[ale] RAID mirror boot nightmare
Bob Toxen
transam at VerySecureLinux.com
Wed Jul 11 02:27:41 EDT 2012
All,
PROBLEM SOLVED! Phil's suggestion of the initrd being wrong was
correct. I was starting to suspect this. See below for details on how
I got into this mess and how I got out.
Phil: please send me private email with your name as it should appear on
your $50 check and your mailing address. I was deadly serious about
the reward as I was desperate as this system is for a client and I want
to give a real thanks!
The command to rebuild the initrd under CentOS is mkinitrd.
In the md superblock there is a field called "Preferred Minor", i.e.,
preferred minor device for the md device that is created. There seems
to be no command and option to just update this field; apparently one
must use mdadm with --create or --assemble to update the md superblock
on the underlying real disk devices.
Due to the "brilliance" of whomever wrote that md code, on first write
when any md device is activated, that md device's minor device is written
into the superblock stored under each underlying device, e.g., /dev/sda6
and /dev/sda6. When I used the CD Rescue code, it generated md devices
of the form /dev/md123, 4, 5, 6, 7. Probably, when I then ran "fsck -f"
(or just read a file which causes the file's access time to be updated)
under the CD Rescue CD's Linux, it changed the preferred minor device
in each underlying disk device, precipitating this nightmare.
Unfortunately, on boot the kernel fails to give useful info on what
device it was trying to mount or why it failed -- very UN-Linux-like.
I booted from a different non-RAID partition, mounted the md partitions
now called /dev/md126 and /dev/md0 as /mnt2 and /mnt2/boot and issued
the command
mkinitrd --fstab=/mnt2/etc/fstab /boot/initrd_126 `uname -r`
and then edited my /boot/grub/grub.conf to change the initrd field to
initrd_126.
I then edited /mnt2/etc/fstab to specify /dev/md126 as my / device
and /dev/md0 as /boot. The kernel doesn't really seem to care about
/etc/mdadm.conf as the newer Linux RAID stores the info in the
"md superblock" (not to be confused with the ext[234] *nix superblock).

════════════════════

### [Actions to take]
**a)** According to the RAID mirror boot post, which command rebuilds the initrd under CentOS?
**b)** Explain why, in the RAID mirror boot post, the kernel is said not to really care about /etc/mdadm.conf.
**c)** Check each statement against the RAID mirror boot post, replying yes if it agrees or no if it does not, and quote the deciding words: (i) the kernel gave useful details at boot about the device it was trying to mount; (ii) the md partitions were mounted after booting from a different non-RAID partition; (iii) the initrd field in grub.conf was changed to initrd_126.

### [Input data]
════════════════════

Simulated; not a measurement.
{"formula": "Li3TiF6", "space_group": "C2/c", "property": "relaxed structure and formation energy", "method": {"name": "r²SCAN+U (U = 1.4 eV on Ti)", "program": "dft", "known_error": "On oxides and halides with a U in our tests, it missed measured formation enthalpies by 0.03 eV per atom and volumes by 1% on average. Its competing phases and elements may have used any of our builds. Put on one zero, their energies agreed within 0.13 meV per atom in nine of ten, but about one magnetic run in fifty ended in another state."}, "notes": ["A learned potential took the relaxation's first steps, and DFT finished it. No distortion of lower symmetry was looked for, except any that an order of spins or orbitals brings, so the crystal may be unstable against one.", "The hull is built from a list of measured and predicted phases of these elements, in the same method. Most of those were relaxed by a learned potential and then loosely by DFT, which in a few left the potential's cell as it was.", "The energies of the metals with a U, and of O₂, F₂ and Cl₂, each have a shift that is fitted to measured formation enthalpies.", "In our tests on fluorides of Cr and Co, the method favoured the metal's higher valence by about 0.2 eV per metal atom, which bears on the energy above the hull.", "A label such as Li1 counts that element's sites, in the structure's order.", "The formation energy is relative to bcc Li, Ti's fitted energy and F₂'s fitted energy.", "In our tests on five chlorides and bromides, the gap in r²SCAN with a U was up to 1.5 eV too narrow. We have tested no fluoride, whose gap may be several eV too narrow.", "r²SCAN+U can choose the wrong magnetic order, or give one to a crystal that really has none.", "A U can give moments to a compound with one d electron that really has none, as it does the metal SrVO₃, and VO₂, whose ions really pair."], "caution": "Some of these results are doubtful; see the notes after them.", "values": {"formation_energy_eV_per_atom": -3.39, "energy_above_hull_meV_per_atom": 2, "band_gap_eV": 2.14, "gap_is_direct": true, "least_direct_gap_eV": 2.14, "density_g_per_cm3": 2.92, "volume_Å3_per_atom": 10.4, "magnetic_order": "ferromagnetic", "kind_of_order_is_decided_in_this_method": false, "net_moment_μB_per_formula_unit": 1.0, "dimensions_of_bonding": 3, "is_polar": false, "nearest_neighbours_Å": {"Li–F": 1.84, "Ti–F": 1.91}, "neighbours": {"Li1, Li2 and Li4": "6 F at 1.89 to 2.29 Å [LiF₆ octahedron, uneven bonds, angles 79 to 109°]", "Li3": "6 F (5 at 1.92 to 2.17 and 1 at 2.58 Å) [LiF₆ octahedron, uneven bonds, angles 71 to 105°]", "Li5": "4 F (1 at 1.84, 1 at 1.85 and 2 at 1.90 Å) [LiF₄, with angles of 93 to 123°]", "Ti1 and Ti2": "6 F at 1.91 to 2.04 Å [TiF₆ octahedron, angles 83 to 97°]", "F1 and F9": "3 Li at 1.84 to 2.09 Å and 1 Ti at 2.02 to 2.04 Å", "F2": "1 Ti at 1.91 Å and 2 Li at 1.92 and 2.20 Å", "F3 and F7": "3 Li at 1.89 to 2.17 Å and 1 Ti at 2.00 to 2.01 Å", "F4 and F5": "3 Li (2 at 1.93 to 1.96 and 1 at 2.27 to 2.29 Å) and 1 Ti at 2.00 Å", "F6": "2 Li at 1.91 and 1.96 Å and 1 Ti at 1.92 Å", "F8": "3 Li (2 at 1.90 and 1 at 2.58 Å) and 1 Ti at 1.96 Å"}, "shortest_distances_of_other_pairs_Å": {"Li–Li": 2.62, "Li–Ti": 3.0}, "lowest_mixture_of_other_formulas": [{"formula": "LiTiF4", "space_group": "Cmmm", "share_of_atoms": 0.6, "formation_energy_eV_per_atom": -3.531, "structure_is_by_analogy": true}, {"formula": "LiF", "space_group": "Fm-3m", "share_of_atoms": 0.4, "formation_energy_eV_per_atom": -3.182, "structure_is_from": "the Materials Project"}], "energy_above_that_mixture_meV_per_atom": 2}, "structure": {"cell": {"a": 14.284, "b": 8.779, "c": 10.047, "beta": 97.86}, "sites": [["Li", "4e", 0, 0.1929, 0.25], ["Li", "8f", 0.0154, 0.3477, 0.5159], ["Li", "8f", 0.1414, 0.1555, 0.7815], ["Li", "8f", 0.1701, 0.3031, 0.0454], ["Li", "8f", 0.203, 0.1432, 0.428], ["Ti", "4a", 0, 0, 0], ["Ti", "8f", 0.1596, 0.4978, 0.2882], ["F", "8f", 0.0748, 0.1694, 0.4289], ["F", "8f", 0.075, 0.0005, 0.1729], ["F", "8f", 0.0772, 0.1713, 0.9385], ["F", "8f", 0.0801, 0.4897, 0.9366], ["F", "8f", 0.0857, 0.3346, 0.181], ["F", "8f", 0.0959, 0.3403, 0.6846], ["F", "8f", 0.2316, 0.3299, 0.8839], ["F", "8f", 0.2393, 0.3446, 0.3901], ["F", "8f", 0.2497, 0.0249, 0.8501]], "relaxed_in": "r²SCAN+U (U = 1.4 eV on Ti)", "before_relaxation": {"source": "a calculated one from the Materials Project", "space_group": "C2/c", "cell": {"a": 14.216, "b": 8.745, "c": 9.984, "beta": 97.82}, "sites": [["Li", "4e", 0, 0.1939, 0.25], ["Li", "8f", 0.0142, 0.3474, 0.5154], ["Li", "8f", 0.1427, 0.1566, 0.7812], ["Li", "8f", 0.1699, 0.3043, 0.0455], ["Li", "8f", 0.2017, 0.1437, 0.4277], ["Ti", "4a", 0, 0, 0], ["Ti", "8f", 0.1599, 0.4977, 0.288], ["F", "8f", 0.074, 0.1715, 0.4289], ["F", "8f", 0.0755, 0.0007, 0.1736], ["F", "8f", 0.0773, 0.1721, 0.9378], ["F", "8f", 0.0809, 0.4903, 0.9381], ["F", "8f", 0.0855, 0.334, 0.1805], ["F", "8f", 0.0949, 0.3406, 0.6847], ["F", "8f", 0.2325, 0.3296, 0.8831], ["F", "8f", 0.2408, 0.3436, 0.3889], ["F", "8f", 0.2497, 0.0253, 0.8521]]}}, "notes_on_the_results": {"notes": ["The lowest orders that were compared lie within 1 meV per magnetic atom of each other, so in this method the crystal would order only below about 10 K, if at all, unless other pairs of spins couple more strongly.", "Through its 4 to 6 F, each Li shares a face with 0 to 1 Li, edges with 1 to 3 Li and 0 to 2 Ti, and corners with 3 to 6 Li (Li–F–Li 108 to 130°) and 2 to 4 Ti. Through its 6 F, Ti1 shares edges with 4 Li, and corners with 8 Li. Through its 6 F, Ti2 shares edges with 4 Li, and corners with 9 Li.", "Learned potentials relaxed some other structures of this formula and put them higher, and DFT didn't calculate them. The nearest is in space group Fm-3m, and is estimated to lie about 230 meV per atom higher.", "The relaxed crystal is itself among the listed phases, one from the Materials Project, and the Materials Project or the COD lists a sample in its space group.", "The magnetic order is undecided, since the lowest states are too close to rank with confidence.", "Occupations of the d shells' natural orbitals, out of 1 for each spin, with U = 1.4 eV on Ti: Ti1, majority 0.99, 0.21, 0.16, 0.10 × 2 and minority 0.19, 0.16, 0.09 × 2, 0.06; Ti2, majority 0.99, 0.20, 0.16, 0.10, 0.09 and minority 0.18, 0.16, 0.09, 0.08, 0.07.", "The electrons with a U may settle in several states, and this is the lowest that a search found in this cell.", "The band gap is direct, at the zone-boundary point k = (1, 0, 0). Both edges of the gap belong to the majority spin. The conduction bands are as low at Γ, to within 0.01 eV. Here k is in the reciprocal axes of the conventional cell."]}, "run_times": {"relaxation_and_ground_state": ["The learned potential PET-MAD, first guess at the structure, which DFT may not use (60 atoms): 20 s on 4 vCPUs (AMD EPYC).", "r²SCAN+U single point, 32 runs: from 9 s (60 atoms, 18 k-points, light settings) to 2.4 min (60 atoms, 72 k-points, spin-polarised) on 16 vCPUs, summing to 20 min.", "r²SCAN+U search for the lowest filling of the orbitals, 2 runs (60 atoms, 6 k-points, spin-polarised, light settings): 46 s to 8.2 min each on 16 vCPUs.", "r²SCAN+U relaxation (60 atoms, 18 k-points, spin-polarised, 7 steps): 55 s on 16 vCPUs (AMD EPYC).", "r²SCAN+U single point with band energies, 2 runs (60 atoms, 72 k-points, spin-polarised): 62 s (bands at 30 k-points) and 64 s (bands at 52 k-points) on 16 vCPUs (AMD EPYC).", "Together these used 8.5 vCPU-hours."]}}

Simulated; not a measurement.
{"material": "Ta2CS2", "space_group": "R-3m (166)", "method": "Plane-wave PAW DFT in our DFT code, on a perfect, fully ordered crystal, which may really be disordered, or stable only at another pressure or temperature. The main method, r²SCAN, relaxed it at 0 K within its space group, and searched its primitive cell for a lower electronic or magnetic state. Its Fermi surface is in r²SCAN, PBEsol, LAK (the meta-GGA of Lebeda, Aschebrock and Kümmel), HSE06 and r²SCAN with spin–orbit coupling, all from that structure and any moments, with no further search. Spin–orbit coupling is left out unless it's named. The interpolated bands were cut into sheets at a row of energies, for a thermal mean at 295 K, and Chambers's formula was summed over the electrons' semiclassical orbits on them, without magnetic breakdown. Except in any section on phonons, the scattering isn't calculated. Every state is assumed to have either the same mean free path λ or the same relaxation time, whose size then cancels from the weak-field Hall coefficient.", "definitions": "The Hall tensor R is that of E = (R B) × J, and is negative for electrons. Its mean is a third of its trace. The Hall density is 1/|eR|, from that mean, and counts the carriers only for a single round pocket. ρλ is the resistivity times an equal path, and its mean is that of the mean conductivity. The Hall mobility is the size of the mean R over the mean resistivity, so in an anisotropic metal it mixes directions. It's left out where the anisotropy is extreme, or puts it above the mobility for every choice of axes. The ballistic conductance is per area of the named plane. x lies along a, y in the plane of a and b, and z at right angles to both.", "tests": "Our tests, as shares of a Hall tensor's largest component (or of 0.5e-10 m³/C, if that is more), for assumed scattering: in the main method, finer meshes and sheets moved 4,153 metals' tensors at 0 K by a median 0.2%, nine in ten by 1% or less, and the worst by 56%. Coarser sheets, which stand in where the usual ones fail, moved about 60 mostly small cells' at 295 K by a median of under 1% (the larger ones' by under 2%), and by up to 13%, but for 145% in the most anisotropic. In PBEsol, VASP with BoltzTraP2 repeated 128 cells of up to 8 atoms within a median 3% for equal paths and 5% for equal times, though a tenth were over about 20% off, and the worst 74%. The finer settings moved the mean transverse magnetoresistance at 100 T nm by a median 0.3% of itself and up to 10%, and the coarser ones by up to 7%, where it's over 0.001%. HSE06's k-mesh is twice as coarse as the others', and neither it nor the phonons' meshes were tested.", "lab_check": "Our Hall coefficients missed their lab check, which was fixed beforehand for equal paths. In 15 nonmagnetic compounds at room temperature, two of them silicides and none an aluminide, the main method's differed from the measured ones by a median 61%, with one sign wrong, and 5 of 14 elements' signs were wrong too. For equal times the compounds' differed by 56%, with no sign wrong. With the phonons' own scattering they differed by 39%, with no sign wrong, in the 14 that gave a value. Most of the measurements are of films or were read off figures, and three doubtful ones were left out. Other studies of three of our worst misses, which we looked for only afterwards, differ from those used by up to tenfold and lie nearer to ours, so these figures may overstate our errors up to twofold.", "doubts": ["Dispersion may matter to its structure, and was left out, so any weakly bound layers or chains may lie too far apart.", "Some of these results are doubtful; see the notes after them."], "with_the_phonons'_scattering": "Its phonons weren't calculated, so its stability is unchecked too.", "Hall_coefficient_at_295_K_for_assumed_scattering_1e-10_m3_C": {"r²SCAN": {"equal_mean_free_paths": {"field along a": 3.89, "field along c": -4.67, "mean": 1.04}, "equal_relaxation_times": {"field along a": 3.68, "field along c": -1.95, "mean": 1.81}}, "PBEsol": {"equal_mean_free_paths": {"field along a": 3.36, "field along c": -6.96, "mean": -0.077}, "equal_relaxation_times": {"field along a": 2.58, "field along c": -3.04, "mean": 0.704}}, "LAK": {"equal_mean_free_paths": {"field along a": 6.38, "field along c": -1.71, "mean": 3.68}, "equal_relaxation_times": {"field along a": 5.21, "field along c": -0.818, "mean": 3.2}}, "HSE06": {"equal_mean_free_paths": {"field along a": 6.9, "field along c": -2.27, "mean": 3.84}, "equal_relaxation_times": {"field along a": 5.09, "field along c": -1.15, "mean": 3.01}}, "r²SCAN with spin–orbit coupling": {"equal_mean_free_paths": {"field along a": 5.67, "field along c": -4.82, "mean": 2.18}, "equal_relaxation_times": {"field along a": 4.51, "field along c": -1.87, "mean": 2.38}}}, "its_mean_for_equal_paths": {"sign": "The methods disagree on its sign.", "range_across_methods_1e-10_m3_C": 3.92, "as_percent_of_their_mean_size": 180.0, "equal_times_give_the_opposite_sign_in": ["PBEsol"]}, "from_that_mean": {"r²SCAN": {"sign": "as of holes", "Hall_density_1e22_per_cm3": 6.03, "Hall_density_per_atom": 1.0}, "LAK": {"sign": "as of holes", "Hall_density_1e22_per_cm3": 1.69, "Hall_density_per_atom": 0.282}, "HSE06": {"sign": "as of holes", "Hall_density_1e22_per_cm3": 1.62, "Hall_density_per_atom": 0.27}, "r²SCAN with spin–orbit coupling": {"sign": "as of holes", "Hall_density_1e22_per_cm3": 2.87, "Hall_density_per_atom": 0.477}}, "by_band_in_r²SCAN_for_equal_paths": {"about": "The bands near the Fermi level, upwards in energy, but for those with next to no part. Two that a screw axis sticks together on a face of the zone count as one.", "bands": [{"percent_of_the_conductivity": 37.2, "part_of_the_mean_Hall_coefficient_1e-10_m3_C": 7.33}, {"percent_of_the_conductivity": 61.8, "part_of_the_mean_Hall_coefficient_1e-10_m3_C": -4.47}, {"percent_of_the_conductivity": 0.9, "part_of_the_mean_Hall_coefficient_1e-10_m3_C": -1.82}]}, "magnetoresistance": {"about": "The rise of the resistivity in a field, in % and to no finer than 0.001, for equal paths. It depends only on the field times the path. A mean is over fields and currents along x, y and z. These values have no lab check.", "transverse_mean": {"r²SCAN": {"100 T nm": 1.6, "1000 T nm": 56.0}, "PBEsol": {"100 T nm": 1.6, "1000 T nm": 56.0}, "LAK": {"100 T nm": 1.5, "1000 T nm": 52.0}, "HSE06": {"100 T nm": 1.5, "1000 T nm": 52.0}, "r²SCAN with spin–orbit coupling": {"100 T nm": 1.6, "1000 T nm": 55.0}}, "longitudinal_mean": {"r²SCAN": {"100 T nm": 0.87, "1000 T nm": 24.0}, "PBEsol": {"100 T nm": 0.85, "1000 T nm": 24.0}, "LAK": {"100 T nm": 0.94, "1000 T nm": 26.0}, "HSE06": {"100 T nm": 0.97, "1000 T nm": 27.0}, "r²SCAN with spin–orbit coupling": {"100 T nm": 0.92, "1000 T nm": 27.0}}, "in_r²SCAN_at_100_T_nm": {"field along x": {"current along x": 0.17, "current along y": 0.33, "current along z": 1.7}, "field along y": {"current along x": 0.34, "current along y": 0.16, "current along z": 1.7}, "field along z": {"current along x": 2.8, "current along y": 2.8, "current along z": 2.3}}}, "Fermi_surface": {"r²SCAN": {"rho_lambda_1e-16_ohm_m2": {"along a": 13.5, "along c": 272.0, "mean": 19.8}, "mean_speed_1e5_m_s": 6.62, "ballistic_conductance_1e15_S_m2": {"(0001)": 0.0935, "(10-10)": 0.475, "(11-20)": 0.48, "(10-11)": 0.474}}, "PBEsol": {"rho_lambda_1e-16_ohm_m2": {"along a": 14.0, "along c": 223.0, "mean": 20.3}, "mean_speed_1e5_m_s": 6.37, "ballistic_conductance_1e15_S_m2": {"(0001)": 0.105, "(10-10)": 0.46, "(11-20)": 0.464, "(10-11)": 0.459}}, "LAK": {"rho_lambda_1e-16_ohm_m2": {"along a": 13.3, "along c": 315.0, "mean": 19.5}, "mean_speed_1e5_m_s": 6.87, "ballistic_conductance_1e15_S_m2": {"(0001)": 0.0865, "(10-10)": 0.484, "(11-20)": 0.486, "(10-11)": 0.482}}, "HSE06": {"rho_lambda_1e-16_ohm_m2": {"along a": 13.4, "along c": 360.0, "mean": 19.7}, "mean_speed_1e5_m_s": 7.6, "ballistic_conductance_1e15_S_m2": {"(0001)": 0.0811, "(10-10)": 0.479, "(11-20)": 0.483, "(10-11)": 0.478}}, "r²SCAN with spin–orbit coupling": {"rho_lambda_1e-16_ohm_m2": {"along a": 13.7, "along c": 294.0, "mean": 20.0}, "mean_speed_1e5_m_s": 6.54, "ballistic_conductance_1e15_S_m2": {"(0001)": 0.0899, "(10-10)": 0.469, "(11-20)": 0.473, "(10-11)": 0.468}}}, "at_0_K": {"Hall_coefficient_1e-10_m3_C": {"r²SCAN": {"equal_mean_free_paths": {"field along a": 3.71, "field along c": -6.49, "mean": 0.308}, "equal_relaxation_times": {"field along a": 3.69, "field along c": -2.06, "mean": 1.78}}}, "largest_change_of_a_component_with_finer_meshes_and_sheets_in_r²SCAN": {"equal_mean_free_paths": {"1e-10_m3_C": 0.013, "percent_of_the_largest_component": 0.2}, "equal_relaxation_times": {"1e-10_m3_C": 0.015, "percent_of_the_largest_component": 0.4}}}, "copper_calculated_likewise": {"Hall_coefficient_at_295_K_1e-10_m3_C": {"with_the_phonons'_scattering": {"r²SCAN": -0.399, "PBEsol": -0.389, "RPBE": -0.477}, "equal_mean_free_paths": {"r²SCAN": -0.357, "PBEsol": -0.358, "LAK": -0.35, "HSE06": -0.375}, "equal_relaxation_times": {"r²SCAN": -0.452, "PBEsol": -0.453, "LAK": -0.444, "HSE06": -0.472}}, "transverse_magnetoresistance_at_100_T_nm_percent": {"r²SCAN": 0.027, "PBEsol": 0.027, "LAK": 0.027, "HSE06": 0.028}}, "structure_in_r²SCAN": {"conventional_cell": {"lengths_A": [3.2861, 3.2861, 26.6909], "angles_deg": [90.0, 90.0, 120.0]}, "primitive_vectors_A": [[1.6431, 0.9486, 8.897], [-1.6431, 0.9486, 8.897], [0.0, -1.8972, 8.897]], "fractional_sites": [["Ta", 0.3775, 0.3775, 0.3775], ["Ta", 0.6225, 0.6225, 0.6225], ["C", 0.0, 0.0, 0.0], ["S", 0.229, 0.229, 0.229], ["S", 0.771, 0.771, 0.771]]}, "notes_on_the_results": {"doubts": ["In r²SCAN its bands' parts of the mean Hall coefficient for equal paths nearly cancel, so unequal scattering could change even its sign.", "In r²SCAN its ρλ differs 20-fold between directions, so a polycrystal's Hall coefficient can lie far from this mean.", "In r²SCAN, LAK, HSE06 and r²SCAN with spin–orbit coupling it conducts so poorly in some direction that the Hall components with the current or the Hall voltage along it, and so their mean, may be numerically unsure."]}, "run_times": ["r²SCAN relaxation of the crystal, with a search for lower electronic states, in our DFT code (5 atoms): 236 s on 32 vCPUs (Intel Xeon).", "r²SCAN Fermi sheets at 295 K, with their orbits in a magnetic field, in our DFT code (5 atoms): 68 s on 16 vCPUs (Intel Xeon).", "r²SCAN Fermi sheets at 0 K, with their orbits in a magnetic field, in our DFT code, 2 runs (5 atoms): 83 to 114 s each on 16 vCPUs (Intel Xeon).", "PBEsol Fermi sheets at 295 K, with their orbits in a magnetic field, in our DFT code (5 atoms): 158 s on 16 vCPUs (Intel Xeon).", "LAK Fermi sheets at 295 K, with their orbits in a magnetic field, in our DFT code (5 atoms): 50 s on 16 vCPUs (AMD EPYC).", "HSE06 Fermi sheets at 295 K, with their orbits in a magnetic field, in our DFT code (5 atoms): 493 s on 16 vCPUs (Intel Xeon).", "r²SCAN with spin–orbit coupling Fermi sheets at 295 K, with their orbits in a magnetic field, in our DFT code (5 atoms): 391 s on 16 vCPUs (Intel Xeon)."]}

════════════════════

### [Answers to the exercises]
**a)** mkinitrd

**b)** The newer Linux RAID stores the info in the "md superblock", so the kernel doesn't really seem to care about /etc/mdadm.conf.

**c)** (i) No: "on boot the kernel fails to give useful info". (ii) Yes: "I booted from a different non-RAID partition, mounted the md partitions". (iii) Yes: "edited my /boot/grub/grub.conf to change the initrd field to initrd_126".